New Hampshire, Vermont, Tax Revenue, Tax Capacity, and Values - Granite Grok

New Hampshire, Vermont, Tax Revenue, Tax Capacity, and Values

taxesArt Woolf, an Associate Professor of Economics at the University of Vermont, has an interesting piece in the Burlington Free Press. Interesting, because it hints at a problem in a context most progressives typically ignore.

First, as part of this research professor Woolf reports that as a percentage of total income earned New Hampshire is still one of the lowest taxed states in the Nation. The national average is 10.59 percent, and New Hampshire’s rate is only 8.86 percent. (Vermont’s is over 12%.)

New Hampshire’s rank is important because the article asks questions about spending priorities, values, efficient delivery of services, and just how much you can expect to take and for what.

Does Vermont have the financial capacity to raise additional revenues to clean up Lake Champlain, provide more resources for child welfare, expand health insurance access, promote Vermont’s agricultural economy and tourism, provide affordable housing to low-income Vermonters, expand pre-K educational opportunities, subsidize electric cars, windmills, and solar arrays? The list of unmet social needs is endless but our resources to meet those needs are not.

Our ability to raise new revenues depends on our values, but also on how much tax capacity Vermont has.

It actually relies on the capacity of those in power to place a higher value on the state’s right to make decisions about how to spend “property” than the persons from whom they take it.

And most advocates looking to “expand pre-K educational opportunities, subsidize electric cars, windmills, and solar arrays” at public expense are less interested in the question of taxpayer tolerance for being plundered and more concerned with how best to couch their innate desire to rob them to pay for progressive flights of fancy.

So, Kudos to Professor Woolf for taking a moment during such a flight of fancy to do something unheard of; look out the window and see a forest for the trees.

By his calculations Vermont taxes earnings (as a percentage of total income earned) at 12.29 percent, well above the national average. With the Granite State taking about 3.5% less per individual, increasing the disparity could incentivize “businesses and people [to] ultimately move to other states if Vermont is out of line with our competitors.”

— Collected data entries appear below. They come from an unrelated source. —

O 4.109 9.15 -2.832
O 7.286 -0.823 -2.746
O 4.243 4.081 -2.724
O 7.113 9.158 -2.746
Pb 5.521 -3.145 -2.567
Pb 3.083 1.743 -2.518
Pb 8.858 1.835 -2.546
Pb 0.197 6.64 -2.5
Pb 5.819 6.56 -2.493
Ti 2.79 -1.61 -1.523
Ti 8.603 -1.617 -1.491
Ti 0.103 3.338 -1.518
Ti 5.762 3.347 -1.532
Ti 2.913 8.297 -1.49
O 1.611 2.63 -0.692
O 7.294 2.552 -0.664
O 1.431 7.391 -0.583
O 7.211 7.363 -0.586
O 2.963 0.002 -0.549
O 4.43 2.413 -0.518
O 5.696 4.955 -0.515
O 4.272 7.465 -0.531
O 4.396 12.338 -0.518
O 8.946 -0.092 -0.358
O 10.306 2.207 -0.447
O 2.749 9.864 -0.432
Pb 5.487 0.008 -0.096
Pb 2.973 4.987 -0.085
Zr 2.747 1.654 0.826
Zr 8.414 1.739 0.851
Zr 5.783 6.647 0.887
O 2.938 3.424 1.833
O 8.73 3.453 1.836
O 5.722 8.444 1.819
O 4.294 5.743 1.92
O 7.276 5.753 1.923
O 4.176 10.67 2.054
Pb 5.466 3.358 2.154

A periodic cell (MoO36Pb11Ti6Zr6, charge +1, atomic moments summing to 0.9 μB), relaxed in r2SCAN:
60
Lattice="5.7339 -6.621 -4.7477 -2.867 8.2762 -4.7477 5.7339 6.621 4.7477" pbc="T T T"
O 3.912 2.532 -7.749
O 1.424 2.669 -7.293
Ti 2.886 1.729 -6.132
O 7.163 5.537 -5.474
O 4.289 0.767 -5.383
O 1.475 5.727 -5.371
O 5.674 -1.766 -5.156
O 4.401 5.735 -5.244
O 2.825 3.166 -5.004
Pb 2.984 -1.553 -4.871
Pb 5.919 3.434 -4.943
Pb 0.112 3.451 -4.932
Mo 7.914 8.702 -4.267
Zr 8.637 5.068 -3.977
Zr 5.831 0.064 -3.891
Zr 2.938 5.032 -3.916
O 8.24 6.948 -3.256
O 5.714 1.829 -2.917
O 1.193 4.302 -2.889
O 6.956 4.29 -2.903
O 2.723 6.788 -2.903
O 4.3 -0.817 -2.828
O 1.348 9.13 -2.772
O 4.129 9.153 -2.796
O 7.262 -0.829 -2.725
Pb 8.831 1.915 -2.685
O 4.22 4.123 -2.653
Pb 5.581 -3.017 -2.602
Pb 3.096 1.77 -2.548
Pb 5.801 6.493 -2.469
Pb 0.215 6.702 -2.546
Ti 0.126 3.38 -1.56
Ti 2.797 -1.629 -1.543
Ti 8.616 -1.645 -1.542
Ti 5.793 3.328 -1.527
Ti 2.945 8.3 -1.505
O 7.298 2.533 -0.664
O 1.614 2.596 -0.725
O 1.44 7.348 -0.596
O 7.213 7.329 -0.602
O 3.017 -0.07 -0.466
O 4.452 2.373 -0.507
O 5.716 4.928 -0.469
O 4.257 7.404 -0.536
O 4.427 12.283 -0.52
O 10.343 2.17 -0.433
O 8.963 -0.196 -0.341
O 2.78 9.791 -0.322
Pb 5.494 0.082 -0.123
Pb 2.994 5.009 -0.148
Zr 2.699 1.628 0.806
Zr 8.493 1.702 0.844
Zr 5.794 6.662 0.908
O 2.926 3.423 1.767
O 8.717 3.487 1.786
O 5.669 8.476 1.796
O 4.289 5.731 1.911
Pb 5.441 3.327 2.032
O 7.284 5.807 1.972
O 4.128 10.717 2.115

A periodic cell (MoO36Pb11Ti6Zr6, atomic moments summing to 1.8 μB), relaxed in r2SCAN:
60
Lattice="5.7339 -6.621 -4.7477 -2.867 8.2762 -4.7477 5.7339 6.621 4.7477" pbc="T T T"
O 3.947 2.541 -7.738
Ti 2.866 1.644 -6.233
O 4.3 0.743 -5.382
O 7.177 5.574 -5.429
O 1.529 5.813 -5.361
O 4.404 5.692 -5.268
O 5.714 -1.741 -5.236
O 2.756 3.189 -5.171
Pb 3.029 -1.528 -4.86
Pb 0.119 3.339 -4.911
Pb 5.884 3.393 -4.877
Mo 7.984 8.635 -4.281
Zr 5.85 0.022 -3.902
Zr 2.927 4.964 -3.921
Zr 8.66 5.022 -3.946
O 8.394 6.844 -3.08
O 3.04 -3.233 -2.862
O 4.263 -0.841 -2.896
O 5.721 1.769 -2.909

How much is too much becomes a problem when the people you are plundering are still free to walk off your plantation. Asking if you can raise more to meet the cost of your ‘values’ comes with a price when states operate like free markets, something Democrats undoubtedly hate.

The Democrat Socialists would like very much to tax the crap out of everyone such that leaving one Liberal ghetto for another would provide no relief, but that is not currently how the landscape is painted. People or business owners who think they’ve let enough ‘blood’ or who disagree with the priorities can pull up stakes and move away, leaving behind a growing revenue problem created by progressive values.

Woolf recognizes this as critical to Vermont’s current circumstances (emphasis mine).

At 8.68 percent of income, our neighbor New Hampshire has one of the lowest tax burdens in the nation.  It does that by being one of four states with no general sales tax.  It’s also one of nine states with essentially no personal income tax and is one of only two states (the other is Alaska) with no sales or income tax.  If we wanted to tax at New Hampshire’s level, Vermont would have to reduce our total taxes by nearly $1.1 billion. 

I don’t think that’s likely to happen in the near future, or at any time.  But it does tell us that governments can provide services to its people with lower taxes than Vermont’s.  New Hampshire’s low taxes don’t hurt its economy or its people.  It has aone of the highest household income levels in the nation, $13,000 higher than Vermont’s, and its poverty rate is virtually identical to Vermont.

New Hampshire Republicans will see this (rightly) as a reason to encourage more of the same. Lower taxation, leaner government, and a culture that puts more value on individual choice than political plans that require more economic plunder. It is a reason to make New Hampshire more economically inviting.

New Hampshire Democrats could just move to Vermont but instead, they will see this an invitation to try and close that gap. If America isn’t exceptional why should New Hampshire be any different? Let’s go get that 2-4% so Vermont won’t feel so stymied.

If New Hampshire were more like Vermont (except for constitutional carry, which they’ll try to undo the first chance they get) State government would have millions more of other people’s dollars every year with which to finance their priorities, which are little different from the ones that have spent Vermont into a corner.

At Vermont’s current level of taxes, there’s not much room for new taxes to solve new problems, much less the problems we already know about.

That’s the true promise of the progressive worldview because its highest value is to feed the bureaucracy needed to sustain it at the expense of all others. And like all things that are overweight, it becomes slower and less able to value much of anything except consuming resources. Professor Woolf does not endeavor to suggest this as an issue or consider in depth what Vermont ought to do, but at least he dares to point to the problem.

New Hampshire can learn a lot from Vermont when it comes to spending other people’s money. Look at what they have done and continue to do something different.